Murray Wright, Respondent, v. Pistell, Deans & Co., Inc., Appellant.
Fourth Department,
May 6, 1931.
Donovan & Raichle [J. C. Randal of counsel], for the appellant.
Desbecker, Fisk & Newcomb [Walter C. Newcomb], for the respondent.
[MAJORITY — Per Curiam.]
Per Curiam.
Rule VIII of the Rules of the Supreme Court, Eighth Judicial District, for Erie county provides that certain cases are entitled to preferences on the calendar, among them the following: “ 4. Actions on sales of personal property, including agreements incident thereto.”

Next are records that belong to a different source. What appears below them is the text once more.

Computed values

## gaseous WCpH, name: (cyclopentadienyl)hydridotungsten
binary-encounter-Bethe (BEB) theory on Hartree-Fock orbitals with an ωB97M-V threshold results
remark: not checked against measurements; Hartree-Fock's electronic state may differ from DFT's
total electron-impact ionization cross section Q<sub>ion</sub>(8 eV): 0.255 Å²
total electron-impact ionization cross section Q<sub>ion</sub>(10 eV): 1.06 Å²
total electron-impact ionization cross section Q<sub>ion</sub>(12 eV): 2.42 Å²
total electron-impact ionization cross section Q<sub>ion</sub>(15 eV): 4.52 Å²
total electron-impact ionization cross section Q<sub>ion</sub>(20 eV): 8.11 Å²
total electron-impact ionization cross section Q<sub>ion</sub>(30 eV): 13.0 Å²

## gaseous ZnMe(OPh), name: methyl(phenoxo)zinc
binary-encounter-Bethe (BEB) theory on Hartree-Fock orbitals with an ωB97M-V threshold results
remark: not checked against measurements
total electron-impact ionization cross section Q<sub>ion</sub>(8 eV): 0.0326 Å²
total electron-impact ionization cross section Q<sub>ion</sub>(10 eV): 0.664 Å²
total electron-impact ionization cross section Q<sub>ion</sub>(12 eV): 1.52 Å²
total electron-impact ionization cross section Q<sub>ion</sub>(15 eV): 3.26 Å²
total electron-impact ionization cross section Q<sub>ion</sub>(20 eV): 7.09 Å²
total electron-impact ionization cross section Q<sub>ion</sub>(30 eV): 12.8 Å²

## gaseous AgCp, name: (cyclopentadienyl)silver
binary-encounter-Bethe (BEB) theory on Hartree-Fock orbitals with an ωB97M-V threshold results
remark: not checked against measurements; Hartree-Fock's electronic state may differ from DFT's
total electron-impact ionization cross section Q<sub>ion</sub>(8 eV): 0.335 Å²
total electron-impact ionization cross section Q<sub>ion</sub>(10 eV): 1.49 Å²
total electron-impact ionization cross section Q<sub>ion</sub>(12 eV): 2.49 Å²
total electron-impact ionization cross section Q<sub>ion</sub>(15 eV): 4.17 Å²
total electron-impact ionization cross section Q<sub>ion</sub>(20 eV): 7.59 Å²
total electron-impact ionization cross section Q<sub>ion</sub>(30 eV): 12.4 Å²

## gaseous Mo(CO)4(OH2), name: aquatetracarbonylmolybdenum
binary-encounter-Bethe (BEB) theory on Hartree-Fock orbitals with an ωB97M-V threshold results
remark: not checked against measurements; Hartree-Fock's electronic state may differ from DFT's
total electron-impact ionization cross section Q<sub>ion</sub>(8 eV): 0.0957 Å²
total electron-impact ionization cross section Q<sub>ion</sub>(10 eV): 1.07 Å²
total electron-impact ionization cross section Q<sub>ion</sub>(12 eV): 2.09 Å²
total electron-impact ionization cross section Q<sub>ion</sub>(15 eV): 3.34 Å²
total electron-impact ionization cross section Q<sub>ion</sub>(20 eV): 6.11 Å²
total electron-impact ionization cross section Q<sub>ion</sub>(30 eV): 11.6 Å²

## gaseous HfBr3, name: hafnium tribromide
binary-encounter-Bethe (BEB) theory on Hartree-Fock orbitals with an ωB97M-V threshold results
remark: not checked against measurements; Hartree-Fock's electronic state may differ from DFT's
total electron-impact ionization cross section Q<sub>ion</sub>(8 eV): 0.0199 Å²
total electron-impact ionization cross section Q<sub>ion</sub>(10 eV): 0.284 Å²
total electron-impact ionization cross section Q<sub>ion</sub>(12 eV): 0.575 Å²
total electron-impact ionization cross section Q<sub>ion</sub>(15 eV): 3.24 Å²
total electron-impact ionization cross section Q<sub>ion</sub>(20 eV): 7.49 Å²
total electron-impact ionization cross section Q<sub>ion</sub>(30 eV): 12.2 Å²

## gaseous α-terpinene, name: 1-isopropyl-4-methyl-1,3-cyclohexadiene
binary-encounter-Bethe (BEB) theory on Hartree-Fock orbitals with an ωB97M-V threshold results
remark: not checked against measurements
total electron-impact ionization cross section Q<sub>ion</sub>(8 eV): 0.123 Å²
total electron-impact ionization cross section Q<sub>ion</sub>(10 eV): 0.665 Å²
total electron-impact ionization cross section Q<sub>ion</sub>(12 eV): 1.27 Å²
total electron-impact ionization cross section Q<sub>ion</sub>(15 eV): 3.17 Å²
total electron-impact ionization cross section Q<sub>ion</sub>(20 eV): 8.26 Å²
total electron-impact ionization cross section Q<sub>ion</sub>(30 eV): 16.0 Å²

## gaseous YH, name: yttrium monohydride
binary-encounter-Bethe (BEB) theory on Hartree-Fock orbitals with an ωB97M-V threshold results
remark: not checked against measurements; Hartree-Fock's electronic state may differ from DFT's
total electron-impact ionization cross section Q<sub>ion</sub>(8 eV): 1.25 Å²
total electron-impact ionization cross section Q<sub>ion</sub>(10 eV): 2.55 Å²
total electron-impact ionization cross section Q<sub>ion</sub>(12 eV): 3.73 Å²
total electron-impact ionization cross section Q<sub>ion</sub>(15 eV): 5.15 Å²
total electron-impact ionization cross section Q<sub>ion</sub>(20 eV): 6.51 Å²
total electron-impact ionization cross section Q<sub>ion</sub>(30 eV): 7.41 Å²

## gaseous Si(SiCl3), name: (trichlorosilyl)silicon
binary-encounter-Bethe (BEB) theory on Hartree-Fock orbitals with an ωB97M-V threshold results
remark: not checked against measurements
total electron-impact ionization cross section Q<sub>ion</sub>(8 eV): 0.0768 Å²
total electron-impact ionization cross section Q<sub>ion</sub>(10 eV): 0.564 Å²
total electron-impact ionization cross section Q<sub>ion</sub>(12 eV): 1.34 Å²
total electron-impact ionization cross section Q<sub>ion</sub>(15 eV): 3.08 Å²
total electron-impact ionization cross section Q<sub>ion</sub>(20 eV): 6.86 Å²
total electron-impact ionization cross section Q<sub>ion</sub>(30 eV): 11.7 Å²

' Plaintiff secured an order for a preference under that rule. The complaint sets up a cause of action for damages alleged to have been caused by reason of defendant’s “ violation of duty ” and “ failure and neglect ” to sell for plaintiff certain stock which defendant had bought for plaintiff and was holding for plaintiff on margins kept good by the latter and under an agreement to sell for plaintiff at any time upon plaintiff’s order. The complaint alleges that the market value of the stock dropped after plaintiff had given defendant an order to sell, and that plaintiff was thereby damaged.
Defendant, appellant, makes two contentions: (1) That the complaint sets up an action in tort, and (2) that, even though it be regarded as an action in contract, it is not one within the category defined by the rule above quoted.
With the first contention we disagree. The use of the words “ violation of duty ” and “ failure and neglect ” is not sufficient to convert into a tort action one brought to recover damages for a failure to perform a contract. It is a common practice to allege “ failure and neglect ” to pay in actions on promissory notes.
We do, however, hold that appellant’s second point is well taken. This could not be an action “ on a sale of personal property,” for there was no sale. Nor is the action one brought on a contract “ incident to a sale,” for that phrase means appertaining to, or depending upon, a sale. Plaintiff complains because there was not a sale. We hold that, in general, contracts between principal and agent and contracts between customer and broker are not contracts of sale or contracts incident thereto. “Actions on sales of personal property,” ordinarily at least, arise where there have been sales of personal property.
The order appealed from should be reversed, with ten dollars costs and disbursements, and the motion denied, with ten dollars costs.
All concur. Present — Bears, P. J., Ceouch, Tayloe, Edgcomb and Ceosby, JJ.
Order reversed, with ten dollars costs and disbursements, and motion denied, with ten dollars costs.